Total volume estimates (fwd)
   Oct 15, 2003 17:46 PDT 


I'm forwarding a thought-provoking communication from Colby Rucker about calculating tree volume. Colby, Will, and I are always talking about ways to compute tree volume.

---------------------- Forwarded Message: ---------------------
From:    "Colby Rucker" ;
To:      <>;
Subject: Total volume estimates
Date:    Wed, 15 Oct 2003 00:29:09 -0400


I like to limit volume calculations to the main trunk and heavier leads so
that modeling of hypothetical cuts also provides a total in board feet.
This allows comparisons with the historic record of trees that scaled from
12,000 to more than 20,000 board feet.

I think it's unwise to add some trifling percentage for brush to the
carefully calculated trunk volume of some conifer. It become apples and
oranges, and guesswork always ruins good numbers.

All that said, there are some monstrous open-grown trees that wouldn't yield
much in board feet, but would displace a great deal in total volume.   Of
course, there's no decent way to calculate the volume of all the twigs and
branches, but it's all wood. One interesting exception was the Wye Oak, a
white oak that stood on Maryland's Eastern Shore. Although the total is
somewhat of a composite, we can get a pretty good idea of volume from the
weight of a fallen limb weighed at the feed mill across the road.

For any kind of argument, I'll say the volume reflects the tree as it was in
1953, with its major limbs intact. Although limbs were weighed that fell
after that, a great deal of live wood was removed from the tree, year after
year, in an attempt to reduce the weight and sail area of the crown. This
suggests that the major components maintained a fairly constant weight and
volume, despite unavoidable increases in diameter. I have not counted a low
limb weighing perhaps ten to fifteen tons removed as part of the state road
upgrade to auto traffic ca. 1912.

So, not perfect, but here goes anyhow:

10/6/53      Large limb fell across road 20.0   tons (est.)
Preston, pp. 110-111.
8/29/56      Largest limb fell                 30.0   tons (est.)
Preston pp. 5, 111.
6/10/84      Largest remaining limb fell 37.0   tons (feedmill)   Balto
Sun 3/20/85
1984          Emergency pruning               2.5   tons (est.)
Balto. Sun 3/20/85

6/6/02       Tree fell; main trunk            30.75 tons (crane?)
Balto. Sun 6/23/02
6/6/02       Limb wood                         19.25 tons (est.)
Balto. Sun 6/23/02
Total weight of tree                            139.50 tons

The estimates were probably from state foresters. The 1984 limb appears
heavier than the 1956 limb, which was immense, and the longest. This
suggests the estimate of 30 tons may have been somewhat low, or the limb was
simply less fully branched. The 6/6/02 limb wood tonnage is derived from an
estimate of 100,000 pounds for the entire tree. Leaves and rakings were not
included. 19.25 tons seems reasonable. Although less than the individual
weight of the three earlier limbs, much of the trunk was removed in one
wide-load piece, with portions of the heavier limbs still attached.

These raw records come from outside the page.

{"formula": "3C-SiC", "sg": "F-43m", "case": "S on C's site, charge +2, no free-carrier scattering, 1e20 defects/cm³", "xc": "HSE06 (partly with r²SCAN force constants) + T-matrix and Boltzmann transport", "remark": "the same calculation in r2SCAN missed its lab check on dopants that give free carriers", "average phonon-defect scattering rate at 2 THz due to the mass difference only [ns⁻¹]": 0.035, "average phonon-defect scattering rate at 3 THz due to the mass difference only [ns⁻¹]": 0.19, "average phonon-defect scattering rate at 4 THz due to the mass difference only [ns⁻¹]": 0.72, "average phonon-defect scattering rate at 6 THz due to the mass difference only [ns⁻¹]": 5.8, "average phonon-defect scattering rate at 8 THz due to the mass difference only [ns⁻¹]": 30, "average phonon-defect scattering rate at 12 THz due to the mass difference only [ns⁻¹]": 17}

- MgH₄ZnO₄ (space group P2/m, monoclinic), -1.2% isotropic strain within the (100) plane: PBE+D3(BJ) total (electronic + ionic) dielectric constant 8.4
- Fe₂RuZn (space group Fm-3m, cubic): SevenNet-l3i5 (machine-learned potential) V/N 13.0 Å³ per atom
- Rh2O3 (space group R-3c), +1.6% biaxial strain in the (0001) plane: GGA-PBE hole conductivity effective mass (directional harmonic mean) 2.029 m_0, strain energy 5.274 meV per atom, mean in-plane stress (negative in compression) 4.845 GPa
- LaYAl₂O₆ (space group I-42m, tetragonal): GGA-PBE electron effective mass 0.68 m_0
- Nb3WO8 (space group Cmmm): r²SCAN a 6.987 Å, b-axis length 7.019 Å, lattice parameter c 5.697 Å, theoretical density 7.020 g/cm³, average nearest-neighbor distance ⟨dNN⟩ 1.999 Å, minimum distance from Nb to its nearest neighbors 2.014 Å
- Ni₃Pb₂ (space group R-3m, rhombohedral): LDA V/N 15.6 Å³ per atom
- cubic BaTiO₃ (space group Pm-3m, cubic): PET-MAD-S 1.6 (machine-learned potential) V/N 12.7 Å³ per atom [observed: volume 12.87 Å³/atom (diffraction)]
- Ba3SrO4 (space group Pm-3m), +2.25% shear strain between [110] and [001]: GGA-PBE strain energy 1.297 meV per atom, shear stress component 0.885 GPa
- NaSb (space group P2₁/c, monoclinic): r²SCAN electron effective mass 0.30 m_0
- 10H-SiC (space group P3m1), +1% uniaxial strain along [0001]: GGA-PBEsol hole conductivity effective mass (directional harmonic mean) 0.716 m_0, strain energy 1.614 meV per atom, uniaxial stress (tension positive) 5.261 GPa [observed: SiC (6H, P63mc): hole mass 1 m_e (p-type, Hall measurements)]
- Mg5In (space group R32): GGA-PBE V/N 23.0 Å³ per atom
- Cd₂In₃ScO₈ (space group R-3m, rhombohedral): GGA-PBEsol electron effective mass 0.21 m_0
- Si₃GeN₄SeO (space group P1, triclinic), ordered P1 structure with 54% unlike-atom pairs: r²SCAN (remark: doubtful: it includes the strain energy of another functional's geometry) energy relative to the P1 ordering with 46% unlike pairs 62.97 meV per atom
- ordered W₀.₂₅Mo₀.₇₅N (space group P-3m1, trigonal): SCAN density of electronic states g(E) within roughly 0.2 eV on either side of the Fermi level 0.322 states/eV per atom
- Au₄VO₄ (space group I-42m, tetragonal), uniaxial strain ε = +1% along [001]: GGA-PBEsol V/N 14.9 Å³ per atom
- RuCo₃NiSi₁₀ (space group Imm2, orthorhombic), +3% isotropic strain within the (001) plane: r²SCAN a 3.890 Å, b-axis length 5.608 Å, lattice parameter c 18.38 Å, theoretical density 5.115 g/cm³, average nearest-neighbor distance ⟨dNN⟩ 2.319 Å, minimum distance from Co to its nearest neighbors 2.299 Å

DFT results

Σ3 (112)[1-10] symmetric tilt grain boundary (coherent twin) in bcc W
functional: r2SCAN + Landauer transport
remark: this method missed its lab check; may not be converged
specific resistance: 0.989 fΩ m²
mean electron reflection probability: 45.3 %
Landauer conductance per area: 0.4580 ×10¹⁵ S/m²

the gas-phase reaction Si(CH3)3(NHSi(CH3)3) + cyclo[NHSiH2NHSiH2] → Si(CH3)3(cyclo[NSiH2NHSiH2]) + Si(CH3)3(NH2), second reactant: a molecular model of a silazane ring of two Si; surface modeled: silicon nitride
functional: ωB97X-D3(BJ)
Si-N distance (new bond in the first product): 1.73 Å
Si-N Mayer bond order (new bond in the first product): 1.06
Hirshfeld charge on the Si at the reaction site in the first product: 0.43 e
H-N distance (new bond in the second product): 1.01 Å
H-N Mayer bond order (new bond in the second product): 0.95

gas-phase reaction PH2(NiPr2) → PH2(NHiPr) + propene
functional: CCSD(T)//PBE0-D3(BJ)
remark: not checked against measurements
activation enthalpy at 298 K (one step): 279.7 kJ/mol

La5Pb3As in P63/mcm, r2SCAN structure
functional: LAK
remark: its Fermi surface is small, so slight doping could change this greatly
mean Fermi velocity: 1.98 ×10⁵ m/s

intermediate formed when MoOF₄ undergoes gas-phase ligand exchange with AlI₃ to yield MoOF₃I and AlFI₂, S = 0, old bonds retained and new bonds formed, not on the reaction path
functional: r2SCAN-D4//ωB97X-D3(BJ)
remark: not checked against measurements
enthalpy at 298 K relative to the separated reactants: -79.4 kJ/mol

T-phase (P42/nmc) HfO₂ (100) film with 8 layers of metal ions and vacuum on both sides, orientation referred to a 3.6 Å × 3.6 Å × 5.2 Å cell, in-plane strain ε_xx = ε_yy = -1.5%, uncovered faces
functional: r2SCAN+rVV10
remark: this method missed its lab check; the film left that phase as it relaxed, and what it became depends on the search
change from the bulk in the spacing between cation layers 1 and 2 (counted from the surface, mean of both faces): -33.0 %
change from the bulk in the spacing between cation layers 2 and 3 (counted from the surface, mean of both faces): 36.5 %
change from the bulk in the spacing between cation layers 3 and 4 (counted from the surface, mean of both faces): -25.0 %
change from the bulk in the spacing between cation layers 4 and 5 (counted from the surface, mean of both faces): 30.7 %

diamond cubic Si in Fd-3m, interstitial Nb, charge 0, spin 1/2, about C3v symmetry, nucleus: Nb with 10 Si at 2.45 to 2.81 Å, part of the defect and with the most spin
functional: DD-PBE0 on HSE06 geometries
remark: transition-metal guests' couplings missed their lab check; sensitive to the k-mesh; much of the isotropic part may be the PAW potential's error; the PAW potential put a test molecule's isotropic part far off; the orbital term is left out, and may be large
isotropic ⁹³Nb hyperfine coupling a: -41.6 MHz

ZrCl₄ adsorbate on dimerized Si₀.₅Ge₀.₅(100), 2×1 reconstruction, every dimer atom carrying exactly one Cl, adsorbed as the whole molecule, 0.82 per square nanometre
functional: ωB97M-V//r2SCAN+rVV10
remark: not checked against measurements; one random arrangement of the alloy
adsorption energy (negative if bound): -0.41 eV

139.5 tons = 279,000 lbs. Dividing by 60 lbs./cu. ft. = ca. 4650 cu. ft.

Circumference at grade was 51 feet, cbh was 31' 10". The bottom of the

trunk was a hollow shell, accessed via an iron port. This air space, having
no weight, receives no volume from the 61,500 lbs. A broad void to four
feet up, tapering abruptly to ten feet up, it amounted to about 350 cu. ft..

Thus, quite conveniently, the total volume was 5,000 cubic feet.